# EXTRACT
Job Insecurity

     So you think you are secure in your job, do you? That you are good at what you do, you are appreciated, and there is no way you could ever lose your job. But of course you know that if you ever did lose your job, you might lose your house and your family as well. So you might consider the likelihood that it could happen and what you might do to prepare yourself for that worst case scenario.
     And losing your job is only half the tragedy. The other half is not being able to get another. When I applied for Social Security, I said to the administrator, “My experience is that when you turn 50 you can't get a job.” He replied, “The buzz around this office is that when you turn 40 you can't get a job.” I'm pretty sure that he's right.
     You need to prepare for retirement, of course. But not because retirement is itself a desirable thing—(it’s not; I heard one church leader say, “I know men who retired and nature took them at their word”)—but because retirement will be forced on you when you least want it. You must have enough money to not work for the simple reason that one day, and sooner than you think, you will not be allowed to work. What will you do then? Keep in mind that there is a distinction, often a thin one, between “retired” and “unemployed,” and many seniors who suppose they are heading toward retirement are really just heading to perpetual unemployment and poverty.

My Sad Story

   The point of this story is not to complain about losing my job but to tell you how it happened so that you can maybe protect yourself from this sort of thing.
   I was a software engineer at JPL (Jet Propulsion Laboratory) for 17 years, from 1983 to 2000. Our hardware was IBM mainframes and I produced programs in assembler language and PL/I. I was good at my craft and could deliver a large program without a single bug because I really understood top-down structure, and I was appreciated for that. My job for a decade was, for the most part, to develop programs (and fix other people's buggy programs) that evaluated and translated telemetry data from three space craft: Voyager, Galileo, and Ulysses. And I still take pride that I contributed to the space exploration program — it was the highlight of my career.
   I was happy at my job, loved what I did, and felt secure because I did it so well.

# EXERCISE AIM
In the job insecurity text, how many years did the writer work as a software engineer at JPL?

# SUPPLIED MATERIAL

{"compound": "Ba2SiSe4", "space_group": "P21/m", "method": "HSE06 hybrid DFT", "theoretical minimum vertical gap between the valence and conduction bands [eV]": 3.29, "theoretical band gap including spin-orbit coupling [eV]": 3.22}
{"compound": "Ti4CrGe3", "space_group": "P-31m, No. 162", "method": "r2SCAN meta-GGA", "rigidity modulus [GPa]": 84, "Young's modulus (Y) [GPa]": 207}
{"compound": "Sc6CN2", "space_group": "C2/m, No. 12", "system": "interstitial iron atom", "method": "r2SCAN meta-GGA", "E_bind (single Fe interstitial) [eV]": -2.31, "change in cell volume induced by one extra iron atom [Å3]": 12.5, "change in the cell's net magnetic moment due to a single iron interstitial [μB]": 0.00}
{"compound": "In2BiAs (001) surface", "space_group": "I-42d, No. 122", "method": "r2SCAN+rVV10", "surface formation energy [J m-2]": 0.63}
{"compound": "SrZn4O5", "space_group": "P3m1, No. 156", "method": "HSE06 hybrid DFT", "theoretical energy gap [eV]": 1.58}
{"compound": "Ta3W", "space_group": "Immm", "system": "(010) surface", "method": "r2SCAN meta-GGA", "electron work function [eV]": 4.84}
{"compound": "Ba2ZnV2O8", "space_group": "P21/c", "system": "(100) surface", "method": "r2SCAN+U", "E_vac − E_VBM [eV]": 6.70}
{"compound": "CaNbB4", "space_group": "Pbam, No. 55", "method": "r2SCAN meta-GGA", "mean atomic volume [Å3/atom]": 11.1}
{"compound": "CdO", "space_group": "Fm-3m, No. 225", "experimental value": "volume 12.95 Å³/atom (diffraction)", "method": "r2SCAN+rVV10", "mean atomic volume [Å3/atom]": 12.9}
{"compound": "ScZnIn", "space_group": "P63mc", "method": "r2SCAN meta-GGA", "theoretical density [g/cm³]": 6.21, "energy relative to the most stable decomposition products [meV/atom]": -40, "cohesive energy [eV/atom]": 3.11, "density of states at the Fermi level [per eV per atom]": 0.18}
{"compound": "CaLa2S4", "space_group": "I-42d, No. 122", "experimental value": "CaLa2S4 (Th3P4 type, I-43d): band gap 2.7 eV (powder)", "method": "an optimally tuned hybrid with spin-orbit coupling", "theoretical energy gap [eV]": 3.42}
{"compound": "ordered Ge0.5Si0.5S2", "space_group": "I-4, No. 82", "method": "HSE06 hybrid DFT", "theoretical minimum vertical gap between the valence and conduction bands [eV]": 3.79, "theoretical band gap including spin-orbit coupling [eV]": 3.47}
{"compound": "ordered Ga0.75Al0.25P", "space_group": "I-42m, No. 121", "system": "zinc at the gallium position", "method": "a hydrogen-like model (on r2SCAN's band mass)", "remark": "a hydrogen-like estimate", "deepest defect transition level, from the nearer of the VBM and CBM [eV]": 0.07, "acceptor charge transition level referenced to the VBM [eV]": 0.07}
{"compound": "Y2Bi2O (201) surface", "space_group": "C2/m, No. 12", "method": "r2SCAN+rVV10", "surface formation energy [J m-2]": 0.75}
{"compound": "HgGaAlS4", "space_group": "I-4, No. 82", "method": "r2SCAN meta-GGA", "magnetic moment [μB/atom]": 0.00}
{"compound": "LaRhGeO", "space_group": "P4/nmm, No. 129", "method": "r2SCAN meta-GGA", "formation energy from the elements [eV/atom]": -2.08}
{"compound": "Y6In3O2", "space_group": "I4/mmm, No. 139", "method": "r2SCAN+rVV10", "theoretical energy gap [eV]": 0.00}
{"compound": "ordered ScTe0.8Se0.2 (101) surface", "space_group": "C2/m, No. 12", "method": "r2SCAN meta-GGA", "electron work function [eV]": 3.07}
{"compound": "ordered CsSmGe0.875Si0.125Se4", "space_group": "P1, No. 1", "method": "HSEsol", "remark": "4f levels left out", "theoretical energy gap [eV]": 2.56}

# WRITTEN RESPONSE
17 years, from 1983 to 2000.